Running is such an interesting sport, too, because of those tenths of a second, those inches. Cassidy literally trained for months for a race that’ll take less than four minutes and to hopefully be tenths of a second better than someone else. How do you possibly train and will yourself an extra tenth of a second or more better than the next person? Cassidy tries to explain, “He sought to conquer the physical limitations placed upon him by a three-dimensional world (and if Time is the fourth dimension, that too was his province). If he could conquer the weakness, the cowardice in himself, he would not worry about the rest; it would come.” In other words, to get that tenth of a second better, you gotta do it. You gotta run. Every day, even when you don’t feel like running. That’s how he’ll transcend the “health nuts,” and “Zen runners” and the joggers and those connecting to nature. Running not because it’s altogether enjoyable, at least in the parts that constitute the whole, but because it was necessary. Again, though, to be clear, Cassidy is a competitive runner. As he later noted shortly after the passage I just quoted, he was willing to die to win and was unimpressed with those who “disavowed such a base motivation.” “You are not allowed to renounce that which you never possessed, he thought.” Running was freedom because once you get down to the basest elements, i.e., the willingness to die for something, in that way, you’ve also become more free than anyone else. You’ve become someone unchained by that which constrains most. That’s how Cassidy saw it, at least.

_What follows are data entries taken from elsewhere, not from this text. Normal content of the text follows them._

Compound & System & Theory & Remark & Result \\
\hline
amorphous SiCN:H with a hydrogen content of 21 at.% (simulation cell Si46N32C26H28) & one NH3 molecule, saddle-point configuration at the bottleneck of a single glass model, ring made of 7 Si, 5 C and 2 N, centered 1.05 Å from the nearest atom of the undeformed glass, closest gas–glass pair H–H at 1.61 Å & r2SCAN+rVV10 & the glass is a bond-switching model; for the intact gas, which may also react with the glass; one of the path's saddles is unconfirmed, so the barrier may be too low; a lower path may be missing & harmonic vibrational frequency of the guest's highest mode with the glass atoms frozen 3670 cm^-1; 2nd highest harmonic normal-mode frequency of the gas species with the glass network fixed 3510 cm^-1; 3rd highest harmonic frequency from the guest-only partial Hessian 3400 cm^-1; rigid-host harmonic frequency ω of guest mode 4 (in descending order of frequency) 1720 cm^-1; rigid-host harmonic frequency ω of guest mode 5 (in descending order of frequency) 1620 cm^-1; rigid-host harmonic frequency ω of guest mode 6 (in descending order of frequency) 1220 cm^-1 \\
(0001)-oriented β-Si3N4 with surface concentrations of 6.0 × 10¹⁴ NH2/cm² and 6.0 × 10¹⁴ NH/cm² & surface N atom (bonded to H and Si, and to Si of the adsorbate; accepting an H bond from N, donating an H bond to N; 0.1 Å above the adsorbate-free surface's top heavy atom) beside the adsorbed product of the step N-H* + SiMe2(NMe2)2 → N-SiMe(NMe2)2* + CH4, adsorbate coverage of 0.67 per nm² & PBEsol ΔSCF on r2SCAN+rVV10 geometries & its lab check passed, but had no case like this; the product may have lower forms & binding energy E_b of the nitrogen 1s level with respect to the vacuum level of the surface without adsorbates (calibrated to one measured line) 401.32 eV; binding energy offset of the nitrogen 1s photoemission peak from the substrate's own peak 0.76 eV \\
oxygen vacancy with incorporated sulfur near the interface of amorphous SiO2 on amorphous InGaZnO4, model 2 & z = 1.3 Å into amorphous InGaZnO4, with z = 0 at interface 2 & HISS & one site in one model; a metastable level in HSE06; the glass itself may hold the carrier; includes a wider rearrangement of the stack; its depth differs with its charge; the same calculation in HSE06 missed its lab check & defect level (+2/+1) above E_V of a-InGaZnO4 3.55 eV \\
V_O with added H near the a-HfO2/a-InGaZn4O7 interface & z = 0.9 Å into amorphous InGaZn4O7, with z = 0 at interface 2 & HSE06 & one site in one model; a nearby site is lower; a lower state of another sort isn't counted; a lower structure may be missing; the passivant doesn't stay bonded at the defect; its depth differs with its charge; not checked against measurements & E_b(H) referenced to H interstitial 5.8 Å inside a-InGaZn4O7, bound > 0, E_F = E_V of a-InGaZn4O7 0.53 eV \\
*CHC(O)CHC(C)O + *O → *CC(O)CHC(C)O + *OH on Mo(111) & - & r2SCAN+rVV10//rev-vdW-DF2 & the same calculation in rev-vdW-DF2 missed its lab check & ΔE‡ from the separately adsorbed reactants 1.23 eV \\
gas-phase reaction SiCl(NMe2)3 → SiCl(NMe2)2 + NMe2 & - & ωB97M(2)//PBE0-D3(BJ) & not checked against measurements & bond strength as the dissociation enthalpy at T = 298 K 417.9 kJ/mol \\
a free-standing (100) film of 6 cation layers cut from polar orthorhombic (Pca21) Hf0.5Zr0.5O2 & polar axis c, Hf and Zr in alternate planes, with 1 × (O replaced by 2 Cl) on each face per 26 Å² cell & r2SCAN+rVV10 & not checked against measurements & average cation Bader charge in cation layer 1 (counted from the positive polar surface) 2.56 e; average cation Bader charge in cation layer 2 (counted from the positive polar surface) 2.67 e; average cation Bader charge in cation layer 3 (counted from the positive polar surface) 2.67 e; average cation Bader charge in cation layer 4 (counted from the positive polar surface) 2.67 e; average cation Bader charge in cation layer 5 (counted from the positive polar surface) 2.67 e; average cation Bader charge in cation layer 6 (counted from the positive polar surface) 2.55 e \\
aqueous [RuOF4(OH)]⁻ & octahedral, singlet & B3LYP-D4/C-PCM with no outer waters & - & highest harmonic vibrational frequency 3671 cm^-1 \\
a-InGaZnO (In:Ga:Zn = 2:1:1) & In atom (bonded to 5 O; 2.50 Å from the defect) at interstitial H (charge -1; as H on metal; nearest metals Zn at 1.7 Å, Zn at 1.7 Å, In at 2.5 Å, Ga at 3.0 Å and Zn at 3.2 Å) & LAK on r2SCAN geometries & such values missed their lab check, which had only other elements; a learned potential made the glass; usually not the lowest form at this charge & ¹¹⁵In nuclear quadrupole coupling constant (C_Q) 158 MHz \\
P on Si's site with added H near the interface of HfO2/SiO2 on Si0.75Ge0.25(001) strained to Si & d = 3.1 Å into Si0.75Ge0.25, measured from interface 1 (SiO2 on the upper (001) face of Si0.75Ge0.25) & r2SCAN & one site in one model; its depth differs with its charge; not checked against measurements & E_bind of H (isolated-atom reference, positive = stable against loss of the atom), same charge +1 with and without the atom 0.91 eV \\
gas-phase reaction AlCl2(NiPr2) → AlCl2(NHiPr) + propene & - & CCSD(T)//PBE0-D3(BJ) & not checked against measurements & reaction enthalpy at 298 K 59.1 kJ/mol \\
CH3-functionalized silicon (111) with a single Si-CH3 bond at each outermost atom & etch step (*Si)3Si(CH3) + HF(g) → (*Si)3SiF + CH4(g) (HF replacing CH3), 1.15 nm² surface cell & RPBE//r2SCAN+rVV10 & not checked against measurements & binding energy of the reactant to the surface (negative if bound) -0.02 eV; E(separated products) − E(separated reactants) -1.65 eV; ΔE_rxn from isolated reactants to adsorbed products (before desorption) -1.58 eV; desorption energy of the gas-phase product -0.07 eV \\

Parker brings his considerable talents and aplomb for writing about that which he loved (running) to bear on the race between Cassidy and Walton (and six others). Everyone’s taking their marks, with Cassidy describing his heart ready to leap out through his thin taut skin. Parker states, “They were poised there on the edge of some howling vortex they had run ten thousand miles to get to. Now they had to run one more.” It’s utter madness, ephemeral in the most tangible way, and yet, because of that, also unceasingly beautiful. The beauty of that madness outruns the race itself, which is where the nostalgia and melancholy come in. After all, Parker bookends the book with Cassidy only 26 years of age, mind you, wistfully admiring the track one more time, his glory days long behind him (he couldn’t transcend Time after all). But anyway, back at the markers. Walton seemed to be easily running ahead of everyone, including Cassidy, but he “kicked” too soon, 500 yards out. That allowed Cassidy to best him in a heart-pounding, intense climax to the book. I was almost teary-eyed! It was like reaching the crescendo in Whiplash. All that elite devotion paid off, consequences otherwise be damned.

For runners of all kinds, competitive or not, Parker’s book has to be considered a must-read. Surely, they will relate to Cassidy’s journey in only the way a runner could. But also, for non-runners, again, such as myself, Parker’s book was a delightful, pulse-pounding lap around the mind of a runner. And in the end, Parker did the kick exceptionally well for us.